[SELECTED TEXT]:

I was in college in the late 80s when they were phasing them out, and there was a lot of hand-wringing about the “moral” consequences of private liquor stores – a debate soon repeated when the state was considering riverboat casino gambling (again, starting with coupon books to limit legal gambling amounts). In the end, the limits fell by the wayside, and the state’s “moral fiber” endured.
I’d never heard the patronage angle, which is surprising, because it seems like it would have been a natural debate point.
madmommy
@South of I-10:
Yeah, those two trips to the dry county in Alabama every year are quite a contrast to what I’m used to at home. It must vary Parish to Parish, because in Jefferson, Orleans and St. Tammany (the ones I’ve lived in) you can buy spirits any time the store is open.
Then there’s the drive-through daiquiri stores!
tesslibrarian
It is all about the money.
Here in Athens, GA, there’s a long history of prohibition going in and out of favor. The consensus in the 1880s was that the bars were out of control, so the citizens voted for total prohibition. That lasted about 3-4 years, at which point it was deemed a failure–expensive for the city and county to enforce, no more liquor license cash coming into budget coffers, and lots of people getting sick or dying from moonshine, which was everywhere.

[WHAT TO PRODUCE]: According to the comments on liquor laws, how long did total prohibition last in Athens, GA, after the citizens voted for it?

[DATA EXTRACT]:
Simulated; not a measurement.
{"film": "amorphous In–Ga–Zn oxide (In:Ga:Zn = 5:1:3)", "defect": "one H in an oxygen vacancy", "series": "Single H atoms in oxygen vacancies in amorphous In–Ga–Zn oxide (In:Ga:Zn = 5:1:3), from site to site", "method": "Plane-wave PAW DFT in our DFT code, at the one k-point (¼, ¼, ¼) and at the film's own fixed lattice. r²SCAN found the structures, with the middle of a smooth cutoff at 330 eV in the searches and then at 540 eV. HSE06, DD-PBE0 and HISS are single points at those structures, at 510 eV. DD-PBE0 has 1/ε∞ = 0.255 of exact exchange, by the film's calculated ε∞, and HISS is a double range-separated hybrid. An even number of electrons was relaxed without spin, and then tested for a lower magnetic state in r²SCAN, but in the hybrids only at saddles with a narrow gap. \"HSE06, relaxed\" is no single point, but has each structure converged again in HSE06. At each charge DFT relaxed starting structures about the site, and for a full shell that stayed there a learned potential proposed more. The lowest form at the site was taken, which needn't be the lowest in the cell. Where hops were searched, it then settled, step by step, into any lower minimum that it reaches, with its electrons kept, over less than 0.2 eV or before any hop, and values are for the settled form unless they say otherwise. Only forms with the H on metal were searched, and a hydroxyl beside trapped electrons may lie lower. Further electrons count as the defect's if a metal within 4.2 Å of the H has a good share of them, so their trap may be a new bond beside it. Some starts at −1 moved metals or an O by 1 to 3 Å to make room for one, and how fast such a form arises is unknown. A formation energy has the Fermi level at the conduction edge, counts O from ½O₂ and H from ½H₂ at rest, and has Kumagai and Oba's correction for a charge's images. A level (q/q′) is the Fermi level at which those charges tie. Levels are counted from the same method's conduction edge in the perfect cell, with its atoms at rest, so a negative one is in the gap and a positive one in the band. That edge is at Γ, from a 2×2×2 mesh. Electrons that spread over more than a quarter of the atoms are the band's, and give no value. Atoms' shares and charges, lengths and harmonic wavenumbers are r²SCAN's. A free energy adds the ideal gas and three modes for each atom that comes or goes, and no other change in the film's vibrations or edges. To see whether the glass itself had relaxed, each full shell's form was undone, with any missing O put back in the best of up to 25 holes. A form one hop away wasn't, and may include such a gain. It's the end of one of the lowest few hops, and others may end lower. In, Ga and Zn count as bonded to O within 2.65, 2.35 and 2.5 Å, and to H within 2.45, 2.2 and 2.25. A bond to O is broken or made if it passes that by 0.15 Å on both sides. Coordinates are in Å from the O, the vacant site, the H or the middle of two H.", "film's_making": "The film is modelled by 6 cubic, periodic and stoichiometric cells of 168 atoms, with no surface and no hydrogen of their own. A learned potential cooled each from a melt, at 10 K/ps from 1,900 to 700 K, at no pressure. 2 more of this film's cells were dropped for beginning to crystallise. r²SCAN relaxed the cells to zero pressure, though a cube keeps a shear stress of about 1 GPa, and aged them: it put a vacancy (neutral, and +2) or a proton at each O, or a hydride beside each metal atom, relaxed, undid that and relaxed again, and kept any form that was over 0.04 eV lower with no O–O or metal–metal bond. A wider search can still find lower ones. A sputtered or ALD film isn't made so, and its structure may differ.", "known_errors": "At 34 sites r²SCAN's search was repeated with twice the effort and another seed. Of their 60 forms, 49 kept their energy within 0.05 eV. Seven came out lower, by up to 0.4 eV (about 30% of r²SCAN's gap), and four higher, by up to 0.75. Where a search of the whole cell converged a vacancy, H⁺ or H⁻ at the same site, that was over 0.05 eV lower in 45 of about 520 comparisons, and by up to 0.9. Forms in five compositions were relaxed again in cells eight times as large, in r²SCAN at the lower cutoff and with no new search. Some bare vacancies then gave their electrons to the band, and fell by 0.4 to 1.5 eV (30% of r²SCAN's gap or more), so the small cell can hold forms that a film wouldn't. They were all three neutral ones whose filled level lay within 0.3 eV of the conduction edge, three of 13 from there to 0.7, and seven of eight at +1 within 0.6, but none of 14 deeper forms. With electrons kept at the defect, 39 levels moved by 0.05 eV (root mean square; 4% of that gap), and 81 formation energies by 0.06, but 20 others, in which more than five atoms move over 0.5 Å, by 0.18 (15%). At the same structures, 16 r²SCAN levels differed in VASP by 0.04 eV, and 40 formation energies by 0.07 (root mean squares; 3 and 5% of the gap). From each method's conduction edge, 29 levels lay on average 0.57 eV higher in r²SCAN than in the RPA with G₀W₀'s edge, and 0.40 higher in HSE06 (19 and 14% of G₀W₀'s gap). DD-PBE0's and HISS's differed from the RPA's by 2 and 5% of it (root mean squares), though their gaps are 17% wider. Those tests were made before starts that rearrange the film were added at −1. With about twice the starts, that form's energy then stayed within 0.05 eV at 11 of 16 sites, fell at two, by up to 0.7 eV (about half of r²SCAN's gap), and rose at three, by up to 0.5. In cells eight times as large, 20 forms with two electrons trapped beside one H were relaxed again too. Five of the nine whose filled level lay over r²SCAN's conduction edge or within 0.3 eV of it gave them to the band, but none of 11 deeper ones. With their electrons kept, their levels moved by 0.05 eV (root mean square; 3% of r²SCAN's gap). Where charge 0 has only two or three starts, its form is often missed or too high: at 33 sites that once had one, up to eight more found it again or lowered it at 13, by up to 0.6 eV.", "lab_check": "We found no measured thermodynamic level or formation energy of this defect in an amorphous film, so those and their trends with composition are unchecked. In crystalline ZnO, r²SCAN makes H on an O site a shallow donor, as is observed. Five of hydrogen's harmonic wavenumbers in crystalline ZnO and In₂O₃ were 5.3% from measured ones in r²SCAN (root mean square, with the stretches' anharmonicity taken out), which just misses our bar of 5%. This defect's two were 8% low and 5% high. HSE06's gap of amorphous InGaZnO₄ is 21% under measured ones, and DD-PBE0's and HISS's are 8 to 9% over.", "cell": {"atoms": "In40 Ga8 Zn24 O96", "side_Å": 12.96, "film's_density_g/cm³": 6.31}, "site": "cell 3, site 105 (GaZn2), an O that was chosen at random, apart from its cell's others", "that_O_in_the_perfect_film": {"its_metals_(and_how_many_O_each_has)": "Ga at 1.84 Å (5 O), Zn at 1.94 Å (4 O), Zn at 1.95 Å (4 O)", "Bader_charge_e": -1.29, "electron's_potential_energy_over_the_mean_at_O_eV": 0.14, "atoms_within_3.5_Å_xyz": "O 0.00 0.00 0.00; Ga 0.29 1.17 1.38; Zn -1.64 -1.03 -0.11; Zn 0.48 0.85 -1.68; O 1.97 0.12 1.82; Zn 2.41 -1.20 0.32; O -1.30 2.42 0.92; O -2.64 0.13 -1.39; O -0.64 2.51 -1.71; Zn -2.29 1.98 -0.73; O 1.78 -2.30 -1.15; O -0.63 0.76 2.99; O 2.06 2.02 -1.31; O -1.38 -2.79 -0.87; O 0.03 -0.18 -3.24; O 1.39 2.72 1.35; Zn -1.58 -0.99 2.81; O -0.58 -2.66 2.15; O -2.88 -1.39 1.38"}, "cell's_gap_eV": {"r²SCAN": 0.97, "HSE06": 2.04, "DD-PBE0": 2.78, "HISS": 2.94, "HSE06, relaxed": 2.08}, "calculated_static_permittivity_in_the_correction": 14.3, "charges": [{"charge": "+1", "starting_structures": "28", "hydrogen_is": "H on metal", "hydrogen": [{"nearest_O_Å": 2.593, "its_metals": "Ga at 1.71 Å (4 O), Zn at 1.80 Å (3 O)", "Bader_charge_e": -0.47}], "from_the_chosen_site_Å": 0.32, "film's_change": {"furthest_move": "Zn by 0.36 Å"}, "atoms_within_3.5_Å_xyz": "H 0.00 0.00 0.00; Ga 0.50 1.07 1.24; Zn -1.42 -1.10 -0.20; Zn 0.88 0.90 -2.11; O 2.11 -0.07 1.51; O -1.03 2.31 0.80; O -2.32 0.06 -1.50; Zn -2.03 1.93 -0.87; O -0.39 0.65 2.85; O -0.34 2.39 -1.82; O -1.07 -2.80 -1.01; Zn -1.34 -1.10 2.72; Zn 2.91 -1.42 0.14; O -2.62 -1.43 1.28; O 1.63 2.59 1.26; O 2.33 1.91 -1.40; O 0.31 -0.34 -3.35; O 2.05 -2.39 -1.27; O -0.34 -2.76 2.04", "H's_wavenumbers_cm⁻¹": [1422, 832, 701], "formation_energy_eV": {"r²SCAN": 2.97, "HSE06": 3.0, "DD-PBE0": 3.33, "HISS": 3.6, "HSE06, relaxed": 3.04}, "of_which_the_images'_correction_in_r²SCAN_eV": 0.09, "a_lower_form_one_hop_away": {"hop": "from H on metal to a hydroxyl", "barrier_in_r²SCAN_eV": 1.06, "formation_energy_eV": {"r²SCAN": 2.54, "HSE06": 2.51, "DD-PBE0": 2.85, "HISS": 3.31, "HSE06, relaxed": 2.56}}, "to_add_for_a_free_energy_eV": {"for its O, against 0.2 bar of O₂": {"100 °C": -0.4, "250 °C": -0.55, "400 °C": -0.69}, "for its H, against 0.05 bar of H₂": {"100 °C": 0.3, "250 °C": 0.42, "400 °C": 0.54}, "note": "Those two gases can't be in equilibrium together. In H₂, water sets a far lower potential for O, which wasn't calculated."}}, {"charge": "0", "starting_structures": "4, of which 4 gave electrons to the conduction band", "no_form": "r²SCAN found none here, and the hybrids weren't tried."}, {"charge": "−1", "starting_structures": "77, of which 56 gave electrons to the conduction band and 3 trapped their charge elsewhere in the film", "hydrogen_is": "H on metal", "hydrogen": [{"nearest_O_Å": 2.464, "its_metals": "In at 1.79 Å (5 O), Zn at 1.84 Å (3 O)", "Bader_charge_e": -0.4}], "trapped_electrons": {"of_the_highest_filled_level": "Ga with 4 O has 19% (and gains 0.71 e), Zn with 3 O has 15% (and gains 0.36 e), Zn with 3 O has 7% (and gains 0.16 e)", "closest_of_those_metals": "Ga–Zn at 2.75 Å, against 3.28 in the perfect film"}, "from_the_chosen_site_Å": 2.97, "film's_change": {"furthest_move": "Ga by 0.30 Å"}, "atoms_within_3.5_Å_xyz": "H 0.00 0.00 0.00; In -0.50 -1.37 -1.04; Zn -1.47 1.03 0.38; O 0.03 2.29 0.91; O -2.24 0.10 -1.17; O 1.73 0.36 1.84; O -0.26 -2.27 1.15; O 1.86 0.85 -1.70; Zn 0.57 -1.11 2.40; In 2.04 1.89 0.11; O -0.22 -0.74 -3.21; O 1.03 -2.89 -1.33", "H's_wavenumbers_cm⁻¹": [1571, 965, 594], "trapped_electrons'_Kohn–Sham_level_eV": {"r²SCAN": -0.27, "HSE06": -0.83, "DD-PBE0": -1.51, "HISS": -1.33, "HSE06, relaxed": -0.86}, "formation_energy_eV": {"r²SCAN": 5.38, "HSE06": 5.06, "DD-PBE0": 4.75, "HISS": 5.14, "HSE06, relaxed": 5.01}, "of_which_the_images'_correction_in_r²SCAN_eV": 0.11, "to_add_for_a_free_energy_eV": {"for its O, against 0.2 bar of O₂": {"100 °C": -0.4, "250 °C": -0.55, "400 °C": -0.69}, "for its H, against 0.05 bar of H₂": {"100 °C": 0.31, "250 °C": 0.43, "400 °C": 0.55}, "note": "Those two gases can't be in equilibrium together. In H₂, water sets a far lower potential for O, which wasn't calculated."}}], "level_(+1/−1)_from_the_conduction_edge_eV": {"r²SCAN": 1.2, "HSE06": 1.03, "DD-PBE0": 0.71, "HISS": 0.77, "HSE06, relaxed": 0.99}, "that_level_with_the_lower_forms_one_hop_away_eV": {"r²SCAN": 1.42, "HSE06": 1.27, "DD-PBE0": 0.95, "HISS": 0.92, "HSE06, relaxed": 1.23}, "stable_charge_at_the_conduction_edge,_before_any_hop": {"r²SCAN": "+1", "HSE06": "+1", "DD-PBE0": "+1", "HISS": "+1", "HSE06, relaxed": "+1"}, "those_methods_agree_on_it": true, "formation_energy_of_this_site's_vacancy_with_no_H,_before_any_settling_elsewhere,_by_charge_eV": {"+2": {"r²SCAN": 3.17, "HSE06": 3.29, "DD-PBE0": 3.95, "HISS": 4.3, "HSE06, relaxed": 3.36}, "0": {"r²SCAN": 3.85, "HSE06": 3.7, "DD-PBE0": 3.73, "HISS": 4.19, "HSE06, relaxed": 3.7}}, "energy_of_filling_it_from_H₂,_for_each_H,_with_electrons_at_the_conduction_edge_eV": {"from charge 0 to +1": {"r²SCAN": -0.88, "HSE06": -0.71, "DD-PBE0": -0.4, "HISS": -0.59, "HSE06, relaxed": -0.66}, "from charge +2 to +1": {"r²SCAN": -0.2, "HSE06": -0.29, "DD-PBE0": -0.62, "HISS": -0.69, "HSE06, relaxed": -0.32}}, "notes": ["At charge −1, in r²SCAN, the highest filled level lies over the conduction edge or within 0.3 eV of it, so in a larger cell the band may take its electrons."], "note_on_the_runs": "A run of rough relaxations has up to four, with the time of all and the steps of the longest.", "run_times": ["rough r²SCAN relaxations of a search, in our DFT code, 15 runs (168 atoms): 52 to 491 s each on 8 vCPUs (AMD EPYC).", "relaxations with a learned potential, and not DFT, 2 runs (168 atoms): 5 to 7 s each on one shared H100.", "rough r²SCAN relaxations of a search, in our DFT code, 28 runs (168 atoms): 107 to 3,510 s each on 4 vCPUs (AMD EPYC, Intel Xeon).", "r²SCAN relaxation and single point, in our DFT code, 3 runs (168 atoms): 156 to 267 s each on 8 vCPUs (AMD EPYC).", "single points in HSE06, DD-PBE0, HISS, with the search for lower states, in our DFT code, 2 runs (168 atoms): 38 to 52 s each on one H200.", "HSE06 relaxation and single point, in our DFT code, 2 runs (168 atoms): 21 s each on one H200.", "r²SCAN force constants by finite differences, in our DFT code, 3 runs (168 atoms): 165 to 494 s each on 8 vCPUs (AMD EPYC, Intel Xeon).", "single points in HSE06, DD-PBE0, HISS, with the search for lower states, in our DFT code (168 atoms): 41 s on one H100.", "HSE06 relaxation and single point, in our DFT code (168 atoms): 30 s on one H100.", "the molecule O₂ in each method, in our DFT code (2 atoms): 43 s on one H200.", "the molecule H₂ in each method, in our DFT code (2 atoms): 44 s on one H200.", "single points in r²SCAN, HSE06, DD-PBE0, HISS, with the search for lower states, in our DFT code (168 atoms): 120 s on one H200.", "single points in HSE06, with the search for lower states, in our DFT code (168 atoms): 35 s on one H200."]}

[WRITTEN RESPONSE]: About 3-4 years.